Stop Child Labour presents the #ONCE photo exhibition. Powerful photographs of a journey to a child labour free zone in Uganda, taken by renowned photographer Jimmy Nelson, author of the book ‘Before They Pass Away’. The exhibition shows that it’s possible to eradicate child labour and what it means for children to be children. It’s an opportunity millions of children worldwide are denied because they have to work, day in and out, in unhealthy and often unsafe conditions. #ONCE shows, through positive images, that you only have one chance to be a child.


Jimmy Nelson’s photographs show children in a child labour free zone in Uganda. Stop Child Labour believes in the strength of these child labour free zones. These are zones, such as a town or village, where everyone is convinced that no child should work and every child must go to school. Teachers, local authorities, village leaders, employers, parents and children in these zones work together to get children out of work and into school. The children portrayed in the exhibition symbolise the millions of children who have to work every day. Stop Child Labour supports efforts to expand and strengthen child labour free zones worldwide. Experience shows that these efforts pay off, not only in Uganda but other countries in Africa, Asia and Latin America too.

“I would like to turn perceptions on their head, because I believe all these negative images fail to bring across a powerful, constructive message. Negative pictures are easy to take – anyone can do this with a long lens. It doesn’t need any legwork, relationship or emotional connection. It’s much more complicated to make positive images. You have to invest much more in what you see and what you do, for it involves personal contact and respect for the individual. It inspires you to create something you find attractive and that touches you. I hope many people come to see the exhibition, and I’m eager to travel back to share the results with the children.”

“There is a lot of talk about the problem of child labour, but far too little is being done about it,” says Sofie Ovaa, Programme Manager of the Stop Child Labour coalition.

“We want to show, with these positive images, that it is possible to make a difference. We also want to encourage everyone to speak out against child labour, to take responsibility and to work together to create a world where children no longer work but can truly be children and can go to school. Jimmy Nelson’s iconic work accentuates this positive message and the opportunities these children have.”

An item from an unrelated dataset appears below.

We ran r2SCAN+rVV10//rev-vdW-DF2 on H atom adsorbed on Mo(110) at a CH2CHCHCH2 precoverage of 1.8 nm⁻² (surface cell area 1.12 nm²) (remark: the same calculation in rev-vdW-DF2 missed its lab check on clean surfaces) and found that its E_form (ref. H2(g)) is -0.98 eV and its shift in adsorption energy vs. the clean surface (positive if weaker) is -0.17 eV.
When a self-trapped hole center in the peroxide configuration (q = +2) in a low-density (5.53 g/cm³) a-InGaZnO4 model (on atoms within a few Å of an O site at the top of the valence band, originally bonded to Ga at 1.95 Å, Zn at 1.97 Å, Zn at 2.04 Å, Zn at 2.08 Å, Fermi level at the conduction band minimum, against the perfect film) is calculated with hybrid DFT (HSE06) (remark: a learned potential made the glass; not checked against measurements, and a related check on crystals missed; one site in one model), the defect formation energy, q = +2 is 3.10 eV.
We ran r2SCAN+rVV10//rev-vdW-DF2 on CH2CH2OH on the (0001) surface of ruthenium (remark: the same calculation in rev-vdW-DF2 missed its lab check) and found that its E_f [CH4(g)/H2O(g)/H2(g) reference] is 1.17 eV.
We ran rev-vdW-DF2 on CH2C(O)CHCHCHCH on the (211) surface of iridium (remark: this method missed its lab check) and found that its E_f [CH4(g)/H2O(g)/H2(g) reference] is 4.25 eV.
When CCO on the (211) surface of rhodium is calculated with optB88-vdW//rev-vdW-DF2 (remark: the same calculation in rev-vdW-DF2 missed its lab check), the E_f [CH4(g)/H2O(g)/H2(g) reference] is 2.52 eV.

The photo exhibition runs from 7 October to 27 November and can be seen at the Hutspot conceptual store at Van Woustraat 4 in Amsterdam. Admission is free. Jimmy Nelson chose a theme based on signs to give the children a task. They were encouraged to think about a feeling, an emotion or a dream. Then the children portrayed the emotion or dream onto signs which they made themselves.

Jimmy Nelson: ”This journey was especially about having fun with the children. The words on the signs and the feelings experienced by the children made it more intense and more emotional. It makes you realise that it’s truly about the children – children who are basically the same all over the world but whose conditions have such a huge impact on them. They must be given a fair chance.”

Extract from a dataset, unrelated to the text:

Calculated properties

The etch step (*O)Si(CH3)3 + HF(g) + NH3(g) → (*O)SiF(CH3)2 + CH4(g) + NH3(g) (HF replacing CH3, with NH3 as the proton's relay) on α-cristobalite SiO<sub>2</sub>(101) surface with 2.4 trimethylsiloxy groups/nm² and 2.4 OH/nm² (1.63 nm² surface cell) was studied in HSE06-D3(BJ)//r²SCAN+rVV10 (remark: not checked against measurements), where its combined adsorption energy of the two reactant molecules before reaction (negative = exothermic) equals -1.42 eV, its net reaction energy including product desorption, relative to the separated reactants equals -1.71 eV, its minimum ΔE<sub>rxn</sub> over the sites sampled (separated reactants → separated products) equals -1.88 eV and its ΔE from separated reactants to adsorbed products, prior to desorption equals -2.37 eV.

#ONCE is part of the Gold in your hands campaign by the Stop Child Labour coalition. The Gold in your hands campaign is especially relevant to consumers. Almost everyone these days has a laptop, a mobile phone or a flatscreen in which gold has been processed. You literally have gold in your hands. Gold that could be linked to child labour. Worldwide, more than one million children work in gold mines. The electronics sector – one of the largest buyers of gold in the world – includes influential companies that can make a real difference. Sadly, electronics companies do almost nothing to stop child labour in the gold-mining industry. Stop Child Labour does not accept this and urges electronics companies to take responsibility.